Description of problem ====================== Given I have a non-HE RHV environment When I SSH into one of the hosts in the cluster (not SPM) And I execute `# reboot -f` Then RHV reports the host status 'up' while the host is going through a reboot Version-Release number of selected component (if applicable) ============================================================ 4.4.4.7-0.1.el8ev How reproducible ================ 100% on non-HE deployments. * This can be WA by restarting the ovirt-engine service * * It seems that this reproduces on deployments that are alive for some period of time - this wasn't empirically determined * Steps to Reproduce ================== 1. SSH to root user of one of the hosts in the cluster. 2. Execute `# reboot -f` on the host. Actual results ============== The host status remains 'up' until the host finishes reboot, at which point the host transitions to 'connecting' state for less than 2 seconds and then to 'up'. Expected results ================ The host transitions to 'connecting' state within 3 seconds of the reboot, and then to 'non-responsive', and only when the host finishes rebooting then it reported as 'connecting' and then 'up'. Additional info =============== # As written above a possible WA for this situation is restarting the ovirt-engine service. # This is possibly a 'family member' of bug 1846338, but this cannot be determined at the moment, without a deeper investigation. # I wasn't able to measure the time it takes for my environment to become "faulty" and not report the correct status for the rebooted host, however, ideally, the environment that will reproduce this bug would be live for more than a day or two.

_Problem description_:
Using the bug report on RHV host status, please explain in one to three sentences why its relation to bug 1846338 is described only as possible.

_Data shown_:
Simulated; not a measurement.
{"material": "amorphous SiO₂/largely crystalline HfO₂ with an oxide layer of 75% Zr and 25% Pr", "family": "dipole layers between amorphous silica and largely crystalline hafnia", "design": {"dopant": "Pr", "codopant": "Zr", "share": 75}, "added_cations_1e14_per_cm2": {"Pr": 1.81, "Zr": 5.44}, "method": "Learned potentials made this structure. NEP89 quenched the two films, and PET-MAD relaxed them, and then, with every mass set to 25 u, melted the middle of the stack at 5000 K, held it at 3200 K for 4.5 ps, cooled it to 1400 K in 9 ps and then to 100 K, and relaxed it. r²SCAN in our DFT code at 500 eV (PAW, Γ point, dipole correction) then relaxed it for up to 12 steps, towards 0.12 eV/Å. Atoms tagged 0 stayed where the potentials put them, and those tagged 2 moved as one body. The undoped stacks' and crystalline oxides' values were calculated beforehand in our DFT code, with the same PAW files. A threshold shift is the vacuum step of a blank, which is the same stack with a layer of HfO₂, less this stack's. The learned potential is poor for open 4f shells, so it melted La in place of Pr, and only the DFT relaxation tells the two apart. There Pr is trivalent, with its 4f electrons held in the core, so their levels are left out of the gap.", "check_against_measurements": "This method missed its check: for six elements, differences between mean shifts were 0.32 V off, where 0.25 was allowed and predicting no change gives 0.44. That supports a large change's direction, and not its size. The other quantities are unchecked. No measured shift was compared for Pr. No measured shift was compared for Zr.", "limits": "There is no silicon channel, gate metal or fixed charge, and the layer was put at the interface by hand. The potentials have no explicit long-range electrostatics. PET-MAD's energies favour large dipoles more than r²SCAN's do, so it probably exaggerates differences between layers. The slab's free faces can set its gap. The melt's height is fixed by an assumed volume for each oxide, which the added thickness mostly repeats.", "note": "This is one small glass. Its step scatters from glass to glass by 0.6 to 1.2 V, depending on the layer, so only the mean of many is a prediction. A state's shares are as our DFT code divides it among the atoms, and another division would give other shares.", "caution": "Some of these results are doubtful; see the notes after them.", "zero_of_the_shifts": "The blank only adds HfO₂ to HfO₂, which should shift nothing, yet its vacuum step lies 0.26 ± 0.05 V from that of the stack with no layer, for an unknown cause. So the zero of these shifts is unsure by about that much, and those from the blank were mostly more negative than the measured ones.", "threshold_shift_of_all_cells_V": {"mean": -0.261, "standard_error": 0.068, "cells": 128, "mean_from_the_stack_with_no_layer": 0.004}, "r2SCAN": {"vacuum_step_hafnia_less_silica_eV": -1.717, "slab_gap_eV": 4.51, "highest_filled_state_shares": {"O": 0.95, "Si": 0.0, "Hf": 0.04, "Zr": 0.0, "Pr": 0.0}, "lowest_empty_state_shares": {"O": 0.37, "Si": 0.0, "Hf": 0.17, "Zr": 0.44, "Pr": 0.02}, "threshold_shift_V": 0.295, "largest_force_left_eV_per_angstrom": 0.026, "dopants": {"Pr": {"effective_coordination_number": 6.03, "oxygen_bond_angstrom": 2.454, "share_of_its_oxygens_on_Si": 0.21, "share_of_its_oxygens_on_Hf": 0.71}, "Zr": {"effective_coordination_number": 4.73, "oxygen_bond_angstrom": 2.038, "share_of_its_oxygens_on_Si": 0.38, "share_of_its_oxygens_on_Hf": 0.5}}, "Si_O_Si_bridges": 42, "oxygens_on_one_Si": 12, "O_O_bonds": 0}, "structure_from_the_learned_potentials": {"cell_angstrom": [10.5, 10.5, 29.0], "elements": "O O Si O O O O O O Si Si O Si Si Si O O O Si O O O Si O O O Si Si O O Si O O O Si O Si O O Si O O O O O Si O Si O Si Si O O Si Si Si O O O O O Si O O O O Si Si O O O O Hf Hf O Hf O O Hf O Hf O O Hf Hf O Hf O Hf O O O O O O Hf O O O O O Hf O Hf O O Hf Hf O O Hf O O O O O O O O O Hf O O O O Hf O O Hf Hf Hf O O Hf O Hf Hf O O O O O Hf O Zr Pr O O O O O Zr O Zr O Zr O O O O O O O Pr Zr O Zr", "tags": "10000100011111010100010000011110100100011101110110011100100100010010101011121212111122212122221111112211112121212221212212112212111122222222112211111111111111111111111", "positions_angstrom": [[5.186, 4.5, 10.046], [2.27, 1.735, 8.293], [4.449, 5.534, 6.096], [8.019, 7.15, 5.103], [8.524, 3.012, 6.327], [0.526, 4.297, 10.322], [5.318, 6.712, 5.355], [0.569, 9.319, 8.543], [6.514, 10.289, 7.593], [2.865, 0.755, 9.509], [4.232, 5.476, 10.94], [5.778, 8.864, 9.607], [0.312, 0.528, 11.191], [0.131, 7.931, 11.954], [6.81, 8.898, 8.411], [10.336, 9.489, 11.438], [5.598, 1.404, 5.73], [8.335, 9.023, 9.03], [6.651, 0.181, 5.995], [6.735, 7.722, 7.301], [9.37, 0.597, 7.747], [3.072, 0.892, 13.186], [8.494, 4.187, 7.44], [1.124, 5.967, 8.218], [9.398, 8.479, 6.794], [2.342, 7.92, 7.072], [1.857, 1.486, 6.705], [9.919, 3.155, 9.997], [4.07, 1.276, 10.498], [5.047, 7.104, 14.106], [9.401, 2.683, 12.722], [7.057, 4.287, 8.14], [6.863, 1.601, 16.182], [2.818, 5.676, 6.002], [5.484, 4.293, 8.485], [10.442, 1.373, 12.572], [4.62, 2.615, 6.228], [8.17, 0.663, 5.558], [8.886, 5.684, 7.024], [5.312, 8.451, 11.087], [9.24, 7.408, 12.643], [4.863, 8.21, 18.057], [1.88, 10.378, 6.473], [4.668, 7.01, 10.89], [10.28, 1.558, 10.028], [1.223, 5.703, 9.863], [4.791, 5.529, 7.691], [5.311, 5.498, 13.752], [4.268, 9.496, 11.728], [1.972, 9.331, 7.707], [1.638, 6.504, 6.752], [8.844, 3.15, 11.256], [1.204, 7.874, 13.167], [0.497, 4.265, 14.611], [9.27, 1.555, 6.423], [6.573, 7.714, 5.681], [0.58, 6.969, 10.689], [0.367, 1.914, 6.146], [4.869, 4.063, 5.496], [5.615, 1.046, 12.731], [4.868, 2.918, 7.83], [9.285, 6.987, 6.142], [3.149, 9.836, 8.699], [10.278, 3.969, 13.192], [9.59, 3.572, 8.468], [6.321, 9.27, 5.208], [4.207, 0.605, 12.031], [9.541, 9.507, 8.05], [1.835, 0.405, 10.72], [3.066, 2.214, 5.908], [2.749, 5.444, 10.32], [0.346, 6.641, 5.75], [4.919, 4.314, 19.724], [8.394, 4.342, 19.732], [10.158, 0.442, 20.216], [3.169, 0.721, 22.36], [6.679, 0.454, 20.18], [8.419, 9.813, 21.881], [4.942, 9.551, 19.766], [6.667, 7.408, 23.894], [1.414, 7.574, 15.134], [1.478, 2.915, 18.151], [6.65, 5.682, 20.159], [6.581, 1.673, 18.418], [10.168, 5.968, 22.371], [3.165, 4.594, 23.845], [8.422, 3.304, 23.467], [4.935, 0.415, 18.288], [4.92, 8.556, 23.465], [3.16, 5.702, 20.205], [1.42, 7.085, 22.079], [4.917, 1.839, 22.074], [4.919, 7.087, 22.076], [3.166, 9.845, 23.828], [9.769, 4.351, 15.67], [8.426, 9.546, 19.789], [1.39, 0.379, 18.302], [10.154, 8.395, 19.995], [8.531, 8.236, 18.129], [8.434, 0.375, 18.242], [10.167, 7.407, 23.894], [3.169, 5.968, 22.371], [3.175, 0.424, 20.208], [1.448, 4.304, 19.742], [3.161, 1.595, 16.357], [10.215, 5.7, 20.156], [6.668, 5.971, 22.368], [3.173, 1.628, 18.502], [10.172, 2.154, 23.888], [6.707, 7.336, 16.325], [8.419, 8.558, 23.466], [4.853, 2.946, 18.079], [8.424, 4.563, 21.888], [1.423, 1.838, 22.069], [1.414, 9.81, 21.881], [3.19, 3.16, 19.959], [6.671, 9.85, 23.837], [3.22, 8.413, 20.017], [4.924, 9.811, 21.882], [10.173, 4.597, 23.845], [1.419, 9.516, 19.8], [3.169, 2.151, 23.894], [1.486, 2.988, 14.884], [9.999, 1.45, 16.329], [4.914, 4.561, 21.888], [4.918, 3.304, 23.469], [6.677, 8.4, 19.85], [6.669, 4.597, 23.839], [3.141, 6.999, 18.545], [6.742, 6.962, 18.365], [10.209, 6.956, 18.46], [10.138, 3.192, 19.92], [8.417, 7.087, 22.077], [10.171, 0.719, 22.361], [6.669, 2.157, 23.89], [1.419, 8.554, 23.466], [6.669, 0.722, 22.362], [3.171, 7.405, 23.897], [10.168, 9.848, 23.836], [8.42, 1.838, 22.074], [1.499, 5.508, 14.811], [5.034, 9.939, 15.186], [1.421, 3.303, 23.467], [1.419, 4.559, 21.886], [10.264, 1.698, 18.535], [9.338, 9.574, 16.252], [8.325, 2.227, 13.883], [4.928, 4.542, 14.982], [6.913, 5.592, 13.442], [4.396, 5.011, 12.482], [6.675, 3.152, 19.849], [2.037, 1.003, 14.881], [6.614, 8.375, 12.038], [6.47, 0.535, 14.442], [8.4, 2.958, 17.998], [7.495, 7.512, 13.501], [1.425, 8.135, 18.278], [1.204, 9.692, 15.317], [1.536, 5.603, 18.161], [4.838, 5.662, 18.177], [7.755, 9.466, 14.492], [10.307, 7.427, 16.261], [3.104, 7.216, 16.276], [3.23, 4.156, 16.278], [4.945, 8.1, 15.887], [8.423, 5.71, 18.252], [8.611, 2.772, 15.939]]}, "structure_after_r2SCAN": {"cell_angstrom": [10.5, 10.5, 29.0], "elements": "O O Si O O O O O O Si Si O Si Si Si O O O Si O O O Si O O O Si Si O O Si O O O Si O Si O O Si O O O O O Si O Si O Si Si O O Si Si Si O O O O O Si O O O O Si Si O O O O Hf Hf O Hf O O Hf O Hf O O Hf Hf O Hf O Hf O O O O O O Hf O O O O O Hf O Hf O O Hf Hf O O Hf O O O O O O O O O Hf O O O O Hf O O Hf Hf Hf O O Hf O Hf Hf O O O O O Hf O Zr Pr O O O O O Zr O Zr O Zr O O O O O O O Pr Zr O Zr", "tags": "10000100011111010100010000011110100100011101110110011100100100010010101011121212111122212122221111112211112121212221212212112212111122222222112211111111111111111111111", "positions_angstrom": [[5.186, 4.514, 10.038], [2.27, 1.735, 8.293], [4.449, 5.534, 6.096], [8.019, 7.15, 5.103], [8.524, 3.012, 6.327], [0.663, 4.247, 10.253], [5.318, 6.712, 5.355], [0.569, 9.319, 8.543], [6.514, 10.289, 7.593], [2.913, 0.763, 9.476], [4.279, 5.521, 10.939], [5.778, 8.859, 9.595], [0.392, 0.544, 11.123], [0.248, 7.992, 11.852], [6.81, 8.898, 8.411], [10.362, 9.527, 11.343], [5.598, 1.404, 5.73], [8.335, 9.025, 9.026], [6.651, 0.181, 5.995], [6.735, 7.722, 7.301], [9.37, 0.597, 7.747], [3.247, 1.064, 13.021], [8.494, 4.187, 7.44], [1.124, 5.967, 8.218], [9.398, 8.479, 6.794], [2.342, 7.92, 7.072], [1.857, 1.486, 6.705], [10.02, 3.145, 9.93], [4.17, 1.291, 10.368], [5.232, 7.156, 13.872], [9.522, 2.756, 12.567], [7.057, 4.287, 8.14], [7.131, 1.756, 15.945], [2.818, 5.676, 6.002], [5.484, 4.293, 8.485], [10.554, 1.435, 12.49], [4.62, 2.615, 6.228], [8.17, 0.663, 5.558], [8.886, 5.684, 7.024], [5.448, 8.474, 11.118], [9.484, 7.488, 12.76], [5.196, 8.34, 17.672], [1.88, 10.378, 6.473], [4.797, 7.028, 10.97], [10.372, 1.552, 9.952], [1.263, 5.709, 9.843], [4.791, 5.529, 7.691], [5.509, 5.53, 13.606], [4.436, 9.562, 11.749], [1.972, 9.331, 7.707], [1.638, 6.504, 6.752], [8.905, 3.163, 11.131], [1.507, 8.025, 12.861], [0.68, 4.45, 14.327], [9.27, 1.555, 6.423], [6.573, 7.714, 5.681], [0.521, 6.948, 10.614], [0.367, 1.914, 6.146], [4.869, 4.063, 5.496], [5.806, 1.208, 12.497], [4.868, 2.918, 7.83], [9.285, 6.987, 6.142], [3.149, 9.836, 8.699], [10.394, 4.065, 12.969], [9.59, 3.572, 8.468], [6.321, 9.27, 5.208], [4.384, 0.691, 11.904], [9.541, 9.507, 8.05], [1.928, 0.421, 10.722], [3.066, 2.214, 5.908], [2.789, 5.574, 10.342], [0.346, 6.641, 5.75], [5.234, 4.458, 19.342], [8.712, 4.475, 19.355], [10.481, 0.568, 19.839], [3.491, 0.848, 21.966], [6.999, 0.574, 19.796], [8.74, 9.94, 21.487], [5.259, 9.675, 19.383], [6.989, 7.535, 23.5], [1.676, 7.752, 14.823], [1.777, 3.049, 17.798], [6.977, 5.83, 19.761], [6.861, 1.821, 18.077], [10.49, 6.096, 21.977], [3.486, 4.721, 23.451], [8.744, 3.431, 23.074], [5.238, 0.54, 17.913], [5.242, 8.682, 23.071], [3.471, 5.841, 19.826], [1.742, 7.212, 21.685], [5.239, 1.966, 21.68], [5.241, 7.214, 21.682], [3.488, 9.972, 23.434], [9.998, 4.534, 15.434], [8.729, 9.673, 19.398], [1.702, 0.503, 17.918], [10.451, 8.532, 19.592], [8.811, 8.362, 17.745], [8.777, 0.497, 17.86], [10.489, 7.534, 23.5], [3.491, 6.095, 21.977], [3.487, 0.551, 19.827], [1.752, 4.438, 19.363], [3.398, 1.798, 16.037], [10.543, 5.833, 19.745], [6.99, 6.098, 21.974], [3.492, 1.771, 18.146], [10.494, 2.281, 23.494], [7.034, 7.492, 15.853], [8.741, 8.685, 23.072], [5.158, 3.077, 17.753], [8.746, 4.69, 21.494], [1.745, 1.965, 21.675], [1.736, 9.937, 21.487], [3.494, 3.303, 19.593], [6.993, 9.977, 23.443], [3.546, 8.549, 19.633], [5.246, 9.938, 21.488], [10.495, 4.724, 23.451], [1.733, 9.644, 19.41], [3.491, 2.278, 23.5], [1.694, 3.2, 14.593], [10.321, 1.616, 15.954], [5.236, 4.688, 21.495], [5.24, 3.431, 23.075], [6.985, 8.518, 19.461], [6.991, 4.724, 23.445], [3.462, 7.13, 18.18], [7.059, 7.086, 17.965], [10.493, 7.106, 18.053], [10.456, 3.319, 19.569], [8.739, 7.214, 21.683], [10.492, 0.846, 21.967], [6.99, 2.284, 23.496], [1.741, 8.681, 23.072], [6.99, 0.849, 21.968], [3.493, 7.532, 23.503], [10.49, 9.975, 23.442], [8.742, 1.965, 21.68], [1.69, 5.691, 14.472], [5.238, 10.096, 14.89], [1.743, 3.43, 23.073], [1.741, 4.686, 21.492], [10.582, 1.825, 18.185], [9.594, 9.737, 15.888], [8.427, 2.343, 13.697], [5.233, 4.642, 14.898], [7.092, 5.639, 13.224], [4.464, 4.993, 12.459], [6.984, 3.302, 19.507], [2.167, 1.196, 14.656], [6.813, 8.434, 11.98], [6.691, 0.724, 14.192], [8.715, 3.074, 17.706], [7.663, 7.548, 13.484], [1.738, 8.243, 17.925], [1.383, 9.837, 15.012], [1.914, 5.696, 17.741], [5.162, 5.816, 17.808], [7.967, 9.681, 14.265], [10.572, 7.568, 15.936], [3.36, 7.38, 15.944], [3.337, 4.328, 15.98], [5.187, 8.264, 15.554], [8.724, 5.83, 17.855], [8.871, 2.93, 15.675]]}, "notes_on_the_results": {"known_limit": "Where our DFT code holds a lanthanide's 4f shell in the core, it uses pslibrary's PAW files with an added f projector. That projector was set by agreement with VASP, so a repeat in VASP isn't wholly independent. "}, "run_times": ["melt and quench of 2 cells with the learned potential PET-MAD, 64 runs (167 atoms): 2,138 to 7,939 s each on 4 vCPUs (AMD EPYC, Intel Xeon).", "r²SCAN relaxation in our DFT code, 128 runs (167 atoms): 136 to 1,283 s each on 16 vCPUs (AMD EPYC, Intel Xeon).", "HSE06 single point in our DFT code, 4 runs (167 atoms): 531 to 1,352 s each on 16 vCPUs (AMD EPYC, Intel Xeon)."]}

_Exercise solution_:
The relation cannot be determined at the moment, because that would take a deeper investigation. The report therefore says only that this is possibly a "family member" of bug 1846338.